That's a different thing, I think.

That is, 'init exiting' versus 'all the code to prevent init being killed is bypassed and init is killed'

2002-03-15 15:03:02

by Russell King

[permalink] [raw]
Subject: Re: [PATCH] 2.4 and 2.5: remove Alt-Sysrq-L

On Fri, Mar 15, 2002 at 09:54:05AM -0500, Nicholas Berry wrote:
> > I distinctly recall it working perfectly OK in around 2.1.50. I had boxen
> > where /sbin/init was a shell script which would bring up the interfaces,
> > enable routing, and exit.
>
> That's a different thing, I think.
>
> That is, 'init exiting' versus 'all the code to prevent init being killed
> is bypassed and init is killed'

Very true.

With all recent kernels, init exiting causes the last of these to trigger:

NORET_TYPE void do_exit(long code)
{
struct task_struct *tsk = current;

if (in_interrupt())
panic("Aiee, killing interrupt handler!");
if (!tsk->pid)
panic("Attempted to kill the idle task!");
if (tsk->pid == 1)
panic("Attempted to kill init!");

It is this very test that Alt-SysRQ-L is attempting to bypass which causes
the problem.

--
Russell King ([email protected]) The developer of ARM Linux
http://www.arm.linux.org.uk/personal/aboutme.html

2002-03-19 08:00:46

by Kasper Dupont

[permalink] [raw]
Subject: Re: [PATCH] 2.4 and 2.5: remove Alt-Sysrq-L

Russell King wrote:
>
> With all recent kernels, init exiting causes the last of these to trigger:
>
> NORET_TYPE void do_exit(long code)
> {
> struct task_struct *tsk = current;
>
> if (in_interrupt())
> panic("Aiee, killing interrupt handler!");
> if (!tsk->pid)
> panic("Attempted to kill the idle task!");
> if (tsk->pid == 1)
> panic("Attempted to kill init!");

Why actually panic because of an attempt to kill init?

Of course a message should be printed, but after that
couldn't do_exit enter a loop where it just handles
signals and zombies?

--
Kasper Dupont -- der bruger for meget tid p? usenet.
For sending spam use mailto:[email protected]

2002-03-19 16:29:18

by Russell King

[permalink] [raw]
Subject: Re: [PATCH] 2.4 and 2.5: remove Alt-Sysrq-L

On Tue, Mar 19, 2002 at 09:00:21AM +0100, Kasper Dupont wrote:
> Russell King wrote:
> >
> > With all recent kernels, init exiting causes the last of these to trigger:
> >
> > NORET_TYPE void do_exit(long code)
> > {
> > struct task_struct *tsk = current;
> >
> > if (in_interrupt())
> > panic("Aiee, killing interrupt handler!");
> > if (!tsk->pid)
> > panic("Attempted to kill the idle task!");
> > if (tsk->pid == 1)
> > panic("Attempted to kill init!");
>
> Why actually panic because of an attempt to kill init?
>
> Of course a message should be printed, but after that
> couldn't do_exit enter a loop where it just handles
> signals and zombies?

Examine the LKML archive around 23rd December 2001, where Alan Cox wrote:

| pid1 ends up trying to kill pid1 and it goes deeply down the toilet from
| that point onwards.

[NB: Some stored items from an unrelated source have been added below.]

Crystal & Space group & System & Method & Remark & Result & measured \\
\hline
rock-salt YSe & Fm-3m & at 3 GPa & PW91 & - & cell volume per atom 23.1 Å^3/atom & YSe (Fm-3m) at ambient pressure: volume 23.76 Å³/atom (diffraction) \\
rhombohedral SnNiTe2 & R-3m & - & r2SCAN & - & calculated band gap 0.00 eV & - \\
cubic PbSe (lead selenide) & Fm-3m & at 4 GPa & WC & - & cell volume per atom 27.0 Å^3/atom & PbSe (Fm-3m) at ambient pressure: volume 28.71 Å³/atom (diffraction) \\
hexagonal PbLa3As3S & P-6m2 & - & MACE-MPA-0 (machine-learned potential) & - & ΔEf -1.10 eV atom⁻¹ & - \\
CuPt-ordered InGaSb2 & R3m & -2.4% uniaxial strain along [0001] & PBE & - & cell volume per atom 32.8 Å^3/atom & - \\
GeSi2O6 & C2 & - & mBJ & doubtful & harmonic mean of the directional hole effective masses 4.088 m0 & - \\
trigonal NiSb2O6 (nickel antimonate) & P-31m & on the lattice of NiAs2O6 & WC & - & magnetic moment per atom 0.22 μB per atom & - \\
monoclinic GaSc2BN4 & Pm & - & PBE & - & mean bond length between the Sc site and its 4 nearest neighbours 2.056 Å & - \\
rhombohedral YAgOSe & R3m & - & PBEsol & - & lattice constant a 3.802 Å; c 17.36 Å; mass per unit volume 6.687 g/cc; nearest-neighbor distance averaged over all atoms 2.440 Å; min. Y–1NN distance 2.273 Å; maximum distance from Y to its first-shell neighbors 2.273 Å & - \\
orthorhombic WMo2Si6 & C222 & -1.6% uniaxial strain along [010] & PBEsol & - & maximum distance from Mo to its first-shell neighbors 2.662 Å; mean transverse normal strain 0.307 % & - \\
orthorhombic HfNbTiO6 & Imm2 & - & MACE-MPA-0 (machine-learned potential) & - & ΔEf -3.02 eV atom⁻¹ & - \\
hexagonal K3Cl2I & P-6m2 & at 6 GPa & HSEsol & - & calculated lowest direct bandgap 4.467 eV & - \\
BiSb3S6 & - & two-dimensional structure & PBE & doubtful & electron affinity (EA) 5.13 eV & - \\
Sc2Se2Te & - & two-dimensional structure, +0.75% biaxial strain in its plane & HSE03 & doubtful & electron affinity (EA) 4.67 eV & - \\
Zn4S3Se & P3m1 & +2% uniaxial strain along [0001] & LDA & - & effective mass of electrons 0.15 m0 & - \\
monoclinic ScAl2BN4 & Pm & - & PBE & - & calculated lowest direct bandgap 3.255 eV & - \\
LuBiO3 & I4/mcm & - & PBE & - & mass per unit volume 8.894 g/cc; nearest-neighbor distance averaged over all atoms 2.290 Å; lattice constant a 6.164 Å; c 8.489 Å; mean bond length between the Bi site and its 6 nearest neighbours 2.289 Å & - \\
Sc5Al2N7 & R-3m & +1.5% uniaxial strain along [11-20] & PET-OMAD-S+D3(BJ) (machine-learned potential) & - & strain-induced change in total energy 2.706 meV/atom; applied uniaxial stress (σ > 0 for tension) 5.753 GPa & - \\
zinc-blende aluminum antimonide & - & - & LAK & - & shear modulus (VRH average) 33.82 GPa; E_Hill 83.50 GPa; c11 84.63 GPa; c12 36.26 GPa; c44 42.35 GPa & shear modulus 31.9 GPa, Young's modulus 79.4 GPa (zincblende, isotropic polycrystal average), C11 89.39 GPa (sphalerite, 300 K, ultrasonic wave propagation), C12 43.4 GPa (cubic), C44 41.5 GPa (300 K) \\
rhombohedral PbTiS3 & R3m & - & LDA & - & cell volume per atom 20.3 Å^3/atom & - \\
trigonal Ba2HfTiSe6 & P-3m1 & +1% uniaxial strain along [0001] & PBEsol & - & mean transverse normal strain -0.146 % & - \\
orthorhombic HgZn2Se3 & Immm & - & PBEsol & - & near-Fermi-level density of states (DOS, window half-width ≈ 0.2 eV) 0.372 states/eV per atom & - \\
PbAs2S4 & Pnma & -2.25% uniaxial strain along [001], other dimensions held & PBE & - & nearest-neighbor distance averaged over all atoms 2.428 Å; min. As–1NN distance 2.278 Å; maximum distance from As to its first-shell neighbors 2.736 Å & - \\
tetragonal Li3SbO4 (lithium orthoantimonate) & I4/mmm & - & PBEsol & - & lattice constant a 4.138 Å; c 8.573 Å; mass per unit volume 4.674 g/cc; nearest-neighbor distance averaged over all atoms 2.013 Å; min. Sb–1NN distance 1.912 Å; maximum distance from Sb to its first-shell neighbors 2.069 Å & - \\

The Unix traditional world reboots when pid 1 dies.

--
Russell King ([email protected]) The developer of ARM Linux
http://www.arm.linux.org.uk/personal/aboutme.html

2002-03-19 21:30:42

by Kasper Dupont

[permalink] [raw]
Subject: Re: [PATCH] 2.4 and 2.5: remove Alt-Sysrq-L

--- exit.c~ Mon Feb 25 20:38:13 2002
+++ exit.c Tue Mar 19 21:47:58 2002
@@ -429,6 +429,38 @@
write_unlock_irq(&tasklist_lock);
}

+#define __KERNEL_SYSCALLS__
+#include <linux/unistd.h>
+NORET_TYPE void flush_child_loop(struct task_struct *curtask)
+{
+ struct k_sigaction sa;
+ daemonize();
+
+ spin_lock_irq(&curtask->sigmask_lock);
+ siginitsetinv(&curtask->blocked, sigmask(SIGCHLD));
+ recalc_sigpending(curtask);
+ spin_unlock_irq(&curtask->sigmask_lock);
+
+ /* Install a handler so SIGCLD is delivered */
+ sa.sa.sa_handler = SIG_IGN;
+ sa.sa.sa_flags = 0;
+ siginitset(&sa.sa.sa_mask, sigmask(SIGCHLD));
+ do_sigaction(SIGCHLD, &sa, (struct k_sigaction *)0);
+
+ for (;;) {
+ set_task_state(curtask, TASK_INTERRUPTIBLE);
+ schedule();
+ if (signal_pending(curtask)) {
+ while (waitpid(-1, (unsigned int *)0, __WALL|WNOHANG) > 0)
+ ;
+ spin_lock_irq(&curtask->sigmask_lock);
+ flush_signals(curtask);
+ recalc_sigpending(curtask);
+ spin_unlock_irq(&curtask->sigmask_lock);
+ }
+ }
+}
+
NORET_TYPE void do_exit(long code)
{
struct task_struct *tsk = current;
@@ -437,8 +469,10 @@
panic("Aiee, killing interrupt handler!");
if (!tsk->pid)
panic("Attempted to kill the idle task!");
- if (tsk->pid == 1)
- panic("Attempted to kill init!");
+ if (tsk->pid == 1) {
+ printk(KERN_EMERG "Attempted to kill init!\n");
+ flush_child_loop(tsk);
+ }
tsk->flags |= PF_EXITING;
del_timer_sync(&tsk->real_timer);


Attachments:
killinit.patch (1.42 kB)

2002-03-20 00:07:56

by Alan

[permalink] [raw]
Subject: Re: [PATCH] 2.4 and 2.5: remove Alt-Sysrq-L

> - panic("Attempted to kill init!");
> + if (tsk->pid == 1) {
> + printk(KERN_EMERG "Attempted to kill init!\n");
> + flush_child_loop(tsk);
> + }

This can occur in IRQ path - your code won't handle that. Otherwise it
seems to have potential